Issue Table of Contents | Read Article Abstract

Dispelling Six Myths About Blocked Sites

Tina Barseghian interviews U.S. Department of Education Director of Education Technology Karen Cator and reveals six surprising rules that educators, administrators, parents, and students might not know about website filtering in schools.

  1. Accessing YouTube does not violate CIPA rules. "Absolutely it's not circumventing the rules," Cator says. "The rule is to block inappropriate sites. All sorts of YouTube videos are helpful in explaining complex concepts or telling a story, or for hearing an expert or an authentic voice—they present learning opportunities that are really helpful."
  2. Websites don't have to be blocked for teachers. "Some of the comments I saw online had to do with teachers wondering why they can't access these sites," she says. "They absolutely can.

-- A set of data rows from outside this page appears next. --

ordered Al<sub>1.5</sub>In<sub>0.5</sub>O<sub>3</sub> (space group C2/m)
functional: PBEsol
one-third of the trace of the high-frequency dielectric tensor: 4.252
mean long-wavelength refractive index: 2.062

potassium germyl (KGeH<sub>3</sub>) (space group P2<sub>1</sub>/m)
functional: PBEsol
one-third of the trace of the high-frequency dielectric tensor: 4.164
mean long-wavelength refractive index: 2.041

C<sub>3</sub>N<sub>6</sub>Y<sub>2</sub> (space group C2/m)
functional: PBEsol
one-third of the trace of the high-frequency dielectric tensor: 4.645
mean long-wavelength refractive index: 2.155

GaAl6N7 (space group Imm2)
functional: PBEsol
one-third of the trace of the high-frequency dielectric tensor: 4.781
mean long-wavelength refractive index: 2.187

Ba2AuN (space group R-3m)
functional: EV93
remark: doubtful
one-third of the trace of the high-frequency dielectric tensor: 9.943
mean long-wavelength refractive index: 3.153

Mg2Cd2S3Se (space group Amm2)
functional: PBEsol
one-third of the trace of the high-frequency dielectric tensor: 5.281
mean long-wavelength refractive index: 2.298

AlRbSe<sub>2</sub> (space group C2/c)
functional: PBEsol
one-third of the trace of the high-frequency dielectric tensor: 4.128
E<sub>onset</sub> (α = 10 μm⁻¹): 3.701 eV
R(589 nm): 16.16 %
RI at 589 nm: 2.345
optical constant k at λ = 589 nm: 0.000
RI at 193 nm: 2.122

Cs2SnF6 (space group P-3m1)
functional: PBEsol
one-third of the trace of the high-frequency dielectric tensor: 2.322
mean long-wavelength refractive index: 1.524
birefringence Δn (n<sub>e</sub> − n<sub>o</sub>): -0.023

Cd<sub>4</sub>HgS<sub>4</sub>Se<sub>2</sub>Zn (space group Cm)
functional: PBEsol
remark: doubtful
one-third of the trace of the high-frequency dielectric tensor: 7.714
mean long-wavelength refractive index: 2.777

LiO<sub>2</sub>RbZn (space group C2/m)
functional: PBEsol
one-third of the trace of the high-frequency dielectric tensor: 3.638
mean long-wavelength refractive index: 1.907

AgI<sub>4</sub>KLi<sub>2</sub> (space group Aem2)
functional: PBEsol
one-third of the trace of the high-frequency dielectric tensor: 3.429
mean long-wavelength refractive index: 1.852

AsO<sub>8</sub>VY<sub>2</sub> (space group I-4m2)
functional: EV93
one-third of the trace of the high-frequency dielectric tensor: 3.726
mean long-wavelength refractive index: 1.930
birefringence Δn (n<sub>e</sub> − n<sub>o</sub>): 0.174

Ca2PdPtO6 (space group P312)
functional: EV93
one-third of the trace of the high-frequency dielectric tensor: 4.869
mean long-wavelength refractive index: 2.207

Sr2MgV2O8 (space group R-3m)
functional: PBEsol
one-third of the trace of the high-frequency dielectric tensor: 3.984
mean long-wavelength refractive index: 1.996
birefringence Δn (n<sub>e</sub> − n<sub>o</sub>): 0.017

Mg<sub>3</sub>Se<sub>2</sub>Te (space group Cc)
functional: LDA
one-third of the trace of the high-frequency dielectric tensor: 5.135
mean long-wavelength refractive index: 2.266

Al<sub>4</sub>BaO<sub>7</sub> (space group P6<sub>3</sub>/m)
functional: PBEsol
one-third of the trace of the high-frequency dielectric tensor: 3.256
mean long-wavelength refractive index: 1.805
birefringence Δn (n<sub>e</sub> − n<sub>o</sub>): 0.043

Ba<sub>2</sub>O<sub>3</sub>SSr<sub>2</sub> (space group I4/mmm)
functional: SG4
one-third of the trace of the high-frequency dielectric tensor: 4.505
mean long-wavelength refractive index: 2.123

Ba<sub>2</sub>Hf<sub>3</sub>O<sub>12</sub>Pb<sub>2</sub>Zr (space group P-4m2)
functional: PBEsol
one-third of the trace of the high-frequency dielectric tensor: 5.817
mean long-wavelength refractive index: 2.412
birefringence Δn (n<sub>e</sub> − n<sub>o</sub>): 0.000

AgI<sub>3</sub>Li<sub>2</sub> (space group Cmc2<sub>1</sub>)
functional: PBEsol
one-third of the trace of the high-frequency dielectric tensor: 3.859
mean long-wavelength refractive index: 1.964

Cs<sub>4</sub>La<sub>4</sub>SSe<sub>3</sub>Te<sub>4</sub> (space group R3m)
functional: PBEsol
one-third of the trace of the high-frequency dielectric tensor: 5.959
mean long-wavelength refractive index: 2.441

zinc metasilicate (ZnSiO<sub>3</sub>) (space group R3m)
functional: PBEsol
one-third of the trace of the high-frequency dielectric tensor: 4.098
mean long-wavelength refractive index: 2.024
lab value: ZnSiO3 (amorphous): refractive index = 1.65 (at 589 nm)

Na3Ag2AuC6 (space group C2/m)
functional: PBEsol
one-third of the trace of the high-frequency dielectric tensor: 4.513
mean long-wavelength refractive index: 2.124

K<sub>2</sub>Rh<sub>2</sub>S<sub>3</sub>Se (space group Cm)
functional: PBEsol
remark: doubtful
one-third of the trace of the high-frequency dielectric tensor: 10.39
mean long-wavelength refractive index: 3.223

AgBS<sub>2</sub> (space group R3c)
functional: PBEsol
one-third of the trace of the high-frequency dielectric tensor: 6.024
E<sub>onset</sub> (α = 10 μm⁻¹): 2.301 eV
R(589 nm): 27.26 %
RI at 589 nm: 3.157
optical constant k at λ = 589 nm: 0.283
RI at 193 nm: 2.166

There's nothing that says that sites have to be blocked for adults."
  3. Broad filters are not helpful. "What we have had is what I consider brute force technologies that shut down wide swaths of the Internet, like all of YouTube, for example. Or they may shut down anything that has anything to do with social media, or anything that is a game," she said. "These broad filters aren't actually very helpful, because we need much more nuanced filtering."
  4. Schools will not lose E-rate funding by unblocking appropriate sites. Cator said she's never heard of a school losing E-rate funding due to allowing appropriate sites blocked by filters.
  5. Kids need to be taught how to be responsible digital citizens. "[We need to] address the topic at school or home in the form of education," Cator says. "How do we educate this generation of young people to be safe online, to be secure online, to protect their personal information, to understand privacy, and how that all plays out when they're in an online space?"
  6. Teachers should be trusted. "If the technology fails us and filters something appropriate and useful, and if teachers in their professional judgment think it's appropriate, they should be able to show it," she said. "Teachers need to impose their professional judgment on materials that are available to their students."